The original was a coming-of-age of a woman in her 30s. Now it’s a coming-of-age of a women in her 40s. I believe that if you have a character that provides a good connection to an audience why change it. So, this is how I see Ola. I see her as a bridge between me and people. I love her dearly, because people love her. And when Netflix approached me about a show I suggested Ola and they immediately liked the idea.

Did you also ask Netflix to be executive producer on the show?

Yes. It came natural to me, even though I have zero experience. The trust came from the fact that they know how much I love and know Ola inside and out. I’ve had a relationship with her for more than 10 years. She is the character who shaped my relationship with the pan-Arab audience. I think this made it easier for them to agree with trusting me with her.

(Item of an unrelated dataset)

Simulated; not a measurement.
{"formula": "K2Cu2TeO6", "space_group": "C2/m", "property": "refractive index and optical absorption", "method": {"name": "r²SCAN by independent particles, moved to HSE06's gap, without excitons, local fields, phonons or spin–orbit coupling", "program": "dft", "known_error": "We have no test on magnets, and in our tests on 54 other crystals with direct gaps over 1.2 eV, it missed the refractive index measured below the gap by 3% on average."}, "notes": ["The onsets share the error of HSE06's gap. In our tests on nine magnetic oxides of copper, HSE06's gap was always wider than the measured one, by 1.4 eV on average.", "The remaining notes are on the crystal's structure and ground state.", "r²SCAN can choose the wrong magnetic order, or give one to a crystal that really has none."], "caution": "Some of these results are doubtful; see the notes after them.", "values": {"refractive_index_at_long_wavelengths": 1.81, "electronic_permittivity": 3.29, "refractive_index_at_589_nm": 1.86, "refractive_index_at_589_nm_by_polarisation": {"along c": 1.72, "perpendicular to the bc plane": 1.83, "along b": 2.02}, "birefringence_at_long_wavelengths": 0.251, "birefringence_at_589_nm": 0.304, "abbe_number": 23, "onset_of_direct_absorption_at_1_per_μm_eV": 3.91, "onset_above_band_gap_eV": 0.04, "onset_of_direct_absorption_at_10_per_μm_eV": 3.92, "direct_absorption_at_589_nm_per_μm": 0, "efficiency_of_an_ideal_solar_cell_0.5_μm_thick_by_direct_absorption_percent": 0.1}, "structure": {"cell": {"a": 5.837, "b": 8.731, "c": 6.706, "beta": 112.94}, "sites": [["K", "4g", 0, 0.1816, 0], ["Cu", "4h", 0, 0.3344, 0.5], ["Te", "2c", 0, 0, 0.5], ["O", "4i", 0.2533, 0, 0.3646], ["O", "8j", 0.1818, 0.1622, 0.6883]], "relaxed_in": "r²SCAN", "starting_structure": "a calculated one, made by putting other elements into a structure from the Materials Project or the Crystallography Open Database and relaxing it with the learned potential PET-OMat"}, "ground_state": {"method": "r²SCAN", "program": "dft", "energy_above_hull_meV_per_atom": 16, "magnetic_order": "antiferromagnetic"}, "notes_on_the_results": {"notes": ["Every transition is moved up by 2.31 eV, which makes the least direct gap 3.91 eV, as in HSE06. The band gap in HSE06 is 3.87 eV, and without phonons nothing is absorbed between the two.", "The transition across r²SCAN's least direct gap is weak: its Kane energy 2|p|²/m is 0.08 eV, as a mean over polarisations. No transition at that point up to 3.0 eV higher has a mean Kane energy of 1 eV. But absorption is strong just above that gap, so the transition across the least direct gap doesn't describe the edge.", "Some polarisation reaches 1 per μm at 3.91 eV, and at 4.60 eV all of them do, a spread of 0.69 eV. The first polarisation lies at 24° from b and the last at 4° from c, 81° apart.", "Up to 11 eV, the mean ε₂, smoothed by 0.1 eV, has peaks of 2.7 at 4.1 eV, 2.2 at 6.6 eV and 1.7 at 8.7 eV.", "The shift exceeds the gap that it corrects, so the strength of the absorption near the edge is uncertain. Where that absorption is strong, the index is uncertain too, even at long wavelengths. In a magnet one shift for all transitions is crude, and those within an ion's own shell, which colour many such crystals, are missing. If p, d or f levels of Te form a band edge, spin–orbit coupling mixes them, which can brighten a weak or forbidden transition, though not one that parity forbids, and can shrink the spread between polarisations.", "The remaining notes are on the crystal's structure and ground state.", "Without a U, the gap in r²SCAN of a compound with moments on an open d shell can be several times too narrow."]}, "run_times": {"this_property": ["HSE06 single point with band energies (22 atoms, 24 k-points, bands at 8 k-points, spin-polarised): 80 s on 16 vCPUs (Intel Xeon).", "r²SCAN single point with independent-particle optics (22 atoms, 144 k-points, 72-point k-mesh for the optics, 175 bands, k·p interpolation between the k-points, spin-polarised): 1.8 min on 16 vCPUs (Intel Xeon).", "r²SCAN single point with independent-particle optics (22 atoms, 144 k-points, 1 k-point for the optics, 32 empty bands, spin-polarised): 76 s on 16 vCPUs (Intel Xeon).", "Together these used 70 vCPU-minutes."]}}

What is so appealing about Ola, now that she is in her 40s?

For women, their 40s is the toughest decade. Kids are still young, they still need you. You are still young enough to aspire to things in life, but you have less energy because of how segmented your life is. Your family is still around – your parents are probably still there – the generational transmission is still going on. So it’s very tough for any woman, anywhere in the world. But even more so in the Middle East because of all our traditions. Women are really seen as the guardians of these traditions; they have to transmit them to the next generation. Breaking a generational cycle is very rare in our region and if it is done by a woman, then it’s always seen in a negative way. This is exactly what I’ve wanted to challenge. First we did it with a woman’s obsession with getting married. And now we are doing it with the obsessions of a 40-year-old.

Do you think this is a show that women outside the Arab world will relate to?

It raises very global, universal kind of questions. At the same time it’s very local in the sense that it gives you a very nice window on the Middle East. A window that for once doesn’t include weapons or terrorism. Just cozy houses and women baking and also clubs and pubs. We have everything in this show that I, as an Arab woman, have been wanting to see on a global platform like Netflix for a long time. I am really happy that we are portraying some kind of normality on an Arab show.

In broader terms how far along are we in terms of the possibility of an Arab TV show breaking out internationally?

I think it already happened with “Ramy” [the Hulu series co-created by and starring Ramy Youssef, which follows titular first-generation Egyptian-American Ramy Hassan (Youssef) on a spiritual journey in his politically-divided New Jersey neighborhood]. “Ramy” has been a big breakthrough. We forget that before “Ramy” there was no “normal” Middle Eastern family — or an Arab actor, or an actor with an Arab origin — portrayed on U.S. TV. “Ramy” is very popular across the [Arab] region, of course, because we are proud that we are finally represented in a “normal” way. Just a “normal” family doing their thing. We are not being judged. It’s a nice break from the damaging stereotypes of how Arab people have been represented on U.S. TV before.

And that’s also what you want with Ola right?

As a producer I wanted this show to be as universal as possible and as relatable as possible to many civilizations and cultures around the world. Netflix is truly global. So if I hear about even just one Korean or Japanese person who goes on their Netflix, watches ‘Finding Ola’ and says: ‘That’s exactly like us!,’ then I will be super happy. That’s what a breakthrough is to me.